The basis of Allen's book is a critique of the Runnymede Trust's analysis of Islamophobia and his suggestion of an alternative definition, and this is one of the most useful parts of the book.

Allen argues that the Runnymede Trust definition itself essentialises Muslims and Islam and the Trust is inconsistent in the way that it treats Antisemitism and Islamophobia. The criticism is fair enough and the alternative definition that Allen offers at the end of the book is useful enough. The critique does seem stuck, however, in the realm of academic sociological models rather than in the world of politics.

Allen recognises long standing hostility in the West to Islam and yet places too much emphasis on terrorist atrocities like 9/11 and 7/7 as the cause of Islamophobia. The motivation of the terrorists, the injustices perpetrated by Western powers in the Islamic world, don't seem to warrant a mention, the terrorist attacks, in Allen's narrative, seem to just happen - without context. In other parts of the book, Allen acknowledges that a colonialist past has shaped the Western view of Muslims but current wars and conflicts and the role they play in shaping events are not considered.
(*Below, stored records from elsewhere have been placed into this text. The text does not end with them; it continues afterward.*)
Simulation summary

CsCl-type MgRh (Pm-3m) by GGA-PBEsol → density 7.21 g/cm^3, density of states at the Fermi level 0.57 per eV per atom
UBeB12 (F-43m) by r2SCAN meta-GGA → density 5.94 g/cm^3, formation energy ΔEcp relative to the most competing phases 60 meV atom⁻¹, crystal binding energy relative to isolated atoms 6.17 eV atom⁻¹, density of states at the Fermi level 0.12 per eV per atom
hexagonal Sc3PtCd5 (P-6) by GGA-PBEsol → density 8.17 g/cm^3, density of states at the Fermi level 0.55 per eV per atom
trigonal BiSnTe (P-3m1) by r2SCAN+rVV10 → density 7.36 g/cm^3, formation energy ΔEcp relative to the most competing phases 41 meV atom⁻¹, crystal binding energy relative to isolated atoms 2.99 eV atom⁻¹, density of states at the Fermi level 0.04 per eV per atom
triclinic BaP8 (P-1) by r2SCAN meta-GGA → density 3.09 g/cm^3, formation energy ΔEcp relative to the most competing phases 140 meV atom⁻¹, crystal binding energy relative to isolated atoms 3.51 eV atom⁻¹
cubic Cs2AuScI6 (Fm-3m) by r2SCAN+rVV10 → density 5.25 g/cm^3, formation energy ΔEcp relative to the most competing phases 106 meV atom⁻¹, crystal binding energy relative to isolated atoms 3.07 eV atom⁻¹
rhombohedral Na4BaO3 (R-3m) by r2SCAN+rVV10 → density 3.71 g/cm^3, formation energy ΔEcp relative to the most competing phases 4 meV atom⁻¹, crystal binding energy relative to isolated atoms 3.65 eV atom⁻¹
RbBe2(BO3)F2 (R32) by r2SCAN meta-GGA → density 2.96 g/cm^3, formation energy ΔEcp relative to the most competing phases -31 meV atom⁻¹, crystal binding energy relative to isolated atoms 5.80 eV atom⁻¹
KInO2 (Fd-3m) by r2SCAN meta-GGA → density 5.43 g/cm^3, formation energy ΔEcp relative to the most competing phases 72 meV atom⁻¹, crystal binding energy relative to isolated atoms 3.98 eV atom⁻¹
orthorhombic Rb2OTe (Cmc2_1) by r2SCAN meta-GGA → density 4.10 g/cm^3, formation energy ΔEcp relative to the most competing phases 7 meV atom⁻¹, crystal binding energy relative to isolated atoms 3.07 eV atom⁻¹
tetragonal silver indium ditelluride (I-42d) by r2SCAN+rVV10 → density 5.93 g/cm^3, formation energy ΔEcp relative to the most competing phases -20 meV atom⁻¹, crystal binding energy relative to isolated atoms 3.03 eV atom⁻¹ [experimental value: density 6.12 g/cm³ (chalcopyrite, X-ray), cohesive energy 2.68 eV per atom (heat of atomization)]
LiSrH2Br (P4/nmm) by r2SCAN meta-GGA → density 3.08 g/cm^3, crystal binding energy relative to isolated atoms 2.93 eV atom⁻¹
tetragonal CsCu2S2 (I4/mcm) by r2SCAN+rVV10 → density 4.07 g/cm^3, crystal binding energy relative to isolated atoms 3.67 eV atom⁻¹, density of states at the Fermi level 0.381 per eV per atom
monoclinic Li2CuCoO4 (P2/m), NM calculation by r2SCAN+U → density 4.92 g/cm^3, density of states at the Fermi level 0.351 per eV per atom
monoclinic YPaAl2C3 (P2/m) by r2SCAN meta-GGA → density 6.78 g/cm^3, formation energy ΔEcp relative to the most competing phases 27 meV atom⁻¹, crystal binding energy relative to isolated atoms 6.26 eV atom⁻¹, density of states at the Fermi level 0.17 per eV per atom
TlWB3O8 (P1) by GGA-PBEsol → density 4.66 g/cm^3
tetragonal Zr2SiH (I4/mcm) by GGA-PBEsol → density 5.98 g/cm^3, density of states at the Fermi level 0.57 per eV per atom
anti-PbCl2-type dicesium sulfide by r2SCAN+rVV10 → density 4.23 g/cm^3, formation energy ΔEcp relative to the most competing phases -170 meV atom⁻¹, crystal binding energy relative to isolated atoms 2.82 eV atom⁻¹ [experimental value: density 4.19 g/cm³ (direct density measurement), cohesive energy 191 kcal/mol (298 K)]
rhombohedral NaPaO3 (R3c) by r2SCAN+rVV10 → density 6.89 g/cm^3, formation energy ΔEcp relative to the most competing phases 26 meV atom⁻¹, crystal binding energy relative to isolated atoms 6.63 eV atom⁻¹
hexagonal RbSr(CO3)F (P-6m2) by GGA-PBE → density 3.47 g/cm^3, formation energy ΔEcp relative to the most competing phases -19 meV atom⁻¹, crystal binding energy relative to isolated atoms 5.40 eV atom⁻¹
rhombohedral TlNdSe2 (R-3m) by r2SCAN+rVV10 → density 6.92 g/cm^3, formation energy ΔEcp relative to the most competing phases -30 meV atom⁻¹
CsCd2 (Pmmn) by DFT-LDA → density 5.65 g/cm^3, density of states at the Fermi level 0.43 per eV per atom
KCu3S3 (P-62m) by r2SCAN meta-GGA → density 2.78 g/cm^3, formation energy ΔEcp relative to the most competing phases 124 meV atom⁻¹, crystal binding energy relative to isolated atoms 3.52 eV atom⁻¹, density of states at the Fermi level 0.50 per eV per atom
rhombohedral SrPb2P2 (R-3m) by r2SCAN meta-GGA → density 6.42 g/cm^3, formation energy ΔEcp relative to the most competing phases -71 meV atom⁻¹, crystal binding energy relative to isolated atoms 3.48 eV atom⁻¹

Allen largely ignores the whole background of current imperialism, wars, the War on Terror, the way that hostility to Muslims and hostility to migrants and asylum seekers meshes and informs one another and creates new forms of racism that has been so well analysed and described by those working for the Institute of Race Relations.

Likewise the issue of the Danish cartoons controversy. Allen seems to imagine that this was purely an issue of free speech and ignores the racist content of the cartoons, how they borrow from a tradition of racist cartoon imagery in Europe, were produced in a country that has seen the rise of a right wing racist party which targets Muslims and the where the editor of the paper concerned has expressed hostile views towards Muslim immigration to Denmark. I would not expect a serious examination of Islamophobia to miss this context. Again, the background to this sort of controversy has been well analysed, and better analysed, by writers like Liz Fekete who Allen doesn't cite at all.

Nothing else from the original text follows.